The delicious history of chocolate and women

The delicious history of chocolate and women

What does chocolate mean to you? Is it a guilty pleasure, an energy hit – or a perhaps a romantic gift?

The production and marketing of the sweet treat has been transformed over the last hundred years. Despite this, one stereotype has held strong: that chocolate is inherently feminine.

Marketing seduction

Advertising has long positioned chocolate as a cure-all for feminine romance and relationships. In 1960s Australian TV commercials, chocolate company Cadbury conveyed themes of desire, seduction and mending rocky relationships.

One such advertisement, titled ‘For All the Different Women You Are’ suggested women can transform into different selves with each different chocolate flavour.

Today, constructions of chocolate as hedonistic, sensual and a source of female craving are so common that they’ve become clichéd.

Advertising chocolate as hedonistic, sensual and a source of female craving has become clichéd.

‘Women’s work’

In the early 1900s Britain and Australia, the art of making chocolate was cast as ‘women’s work,’ says La Trobe historian Dr Emma Robertson who has a PhD in the chocolate industry.

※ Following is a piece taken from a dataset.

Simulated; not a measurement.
{"formula": "LaBeH5", "space_group": "Imm2", "property": "orbital make-up of the electronic states", "method": {"name": "r²SCAN, with Löwdin's projections of the states", "program": "our DFT code", "known_error": "In our tests on 61 crystals, our DFT code and VASP agreed within 0.05 eV on a centre and 1 point on a share nine times in ten, but another choice of orbitals often changes a share by 10 to 60% of itself, and typically moves a centre by 0.1 eV, or by 0.3 for an early metal's d and 0.7 for a metal's p."}, "notes": ["Our DFT code projects the states on free atoms' orbitals, made orthogonal by Löwdin's method, and our own script averages over energy, so counts and shares are approximate.", "A shell's centre is the mean energy of the middle 80% of its filled states, over all its element's atoms, and its marks are the means around their 10% and 90% points. Its count includes its share of the bonds, so a formally empty shell has one too.", "Energies are from the Fermi level, and states are counted down to −12 eV, or −17 for La 5d. A shell may have gaps between its marks, so its centre is a mean and needn't be a level. Weight in a distant band can pull a mark far out, and the centre too.", "Densities of states are of both spins, and are converged to about 5%, except beside narrow peaks and in dips. Those at the Fermi level are averaged over about 0.1 eV, so beside a steep edge they take in its tail.", "The rest of the states lies in shells that aren't named, such as most elements' outer s, or in no orbital, as between the atoms. Most metals' empty p shells aren't projected on, so their neighbours' counts and shares take in part of that weight.", "The d shell of La is wide enough to take in part of the neighbours' states, so its weight in the filled states and at the Fermi level can be too high.", "The f shell of La is empty in the free atom, so its count is mixed in from other states, and its weight in the filled states and at the Fermi level depends much on the projection."], "values": {"filled_shells": {"La 5d": {"electrons_per_atom": 1.7, "centre_eV": -5.62, "lower_mark_eV": -8.1, "upper_mark_eV": -3.3}, "La 4f": {"electrons_per_atom": 0.3, "centre_eV": -3.49, "lower_mark_eV": -5.8, "upper_mark_eV": -1.4}, "H 1s": {"electrons_per_atom": 1.1, "centre_eV": -5.5, "lower_mark_eV": -8.4, "upper_mark_eV": -2.7}}, "states_at_the_fermi_level_per_eV_per_atom": 0.038, "mean_states_per_eV_per_atom_in_ranges_from_the_fermi_level": {"−1.5 to 0 eV": 0.019, "−0.3 to 0 eV": 0.013, "0 to 0.3 eV": 0.11, "0 to 1.5 eV": 0.53}, "shares_at_the_fermi_level_percent": {"La 5d": 56, "H 1s": 12, "La 4f": 9, "the rest": 23}, "states_at_the_fermi_level_per_eV_per_atom_of_its_element": {"La 5d": 0.15, "La 4f": 0.024, "H 1s": 0.006}}, "structure": {"cell": {"a": 4.752, "b": 6.491, "c": 3.899}, "sites": [["La", "2a", 0, 0, 0], ["Be", "2b", 0, 0.5, 0.0511], ["H", "2b", 0, 0.5, 0.4287], ["H", "8e", 0.2345, 0.3411, 0.9909]], "relaxed_in": "r²SCAN", "starting_structure": "a calculated one from the Alexandria database"}, "ground_state": {"method": "r²SCAN", "program": "our DFT code", "energy_above_hull_meV_per_atom": 10, "magnetic_order": "none"}, "notes_on_the_results": {"notes": ["Within 1.5 eV of the Fermi level the density of states, per eV and atom and averaged over about 0.1 eV, is highest (2.28) at the upper end of that range. Within 1.5 eV of the Fermi level it is lowest (0.009) at −0.20 eV."]}, "run_times": {"this_property": ["Our DFT code, r²SCAN single point with density of states (7 atoms, 12×12×12 k-mesh, 22×22×22 k-mesh for the density of states): 32 s on 16 vCPUs (Intel Xeon)."]}}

Over half of the workers at Rowntree’s British chocolate company in that period were women who worked in gendered roles and occupied female-focused spaces within the factory.

You have stories from the men that worked there about being a little bit terrified to go into these rooms full of women, who were all quite noisy, talking and maybe teasing them. The way in which the work was organised created women’s spaces, really,” says Dr Robertson in a La Trobe podcast.

In 1920s Australia, women were brought from the UK to train new female staff at Tasmania’s Cadbury chocolate factory. Women were given jobs in hand-dipping and decorating chocolate, as well as making the gift boxes for chocolate’s presentation in-store.

Women in the wrapping room of Cadbury’s chocolate factory in Claremont, Tasmania, 1925. Image credit: Archives Office of Tasmania.

Protest chocolate

Despite chocolate’s feminised marketing, women working inside the factories weren’t allowed to eat chocolate there.

“There’s a story about a supervisor who confronted one woman and said, ‘Are you eating, Mrs So-and-So?’ And the woman said, ‘Yes, do you want one?’ and just presented him with this enormous tray full of chocolates.

Lillian, one of the oldest women that I spoke to, said it was a real eye-opener to see someone doing that, to stand up to authority in that way. It does give it extra meaning as a product,” says Dr Robertson.

So, when you bite into your next block of Cadbury Dairy Milk, give some thought to the ways in which women have shaped it. Chocolate has a rich history in Australia and Britain, and women are at its centre.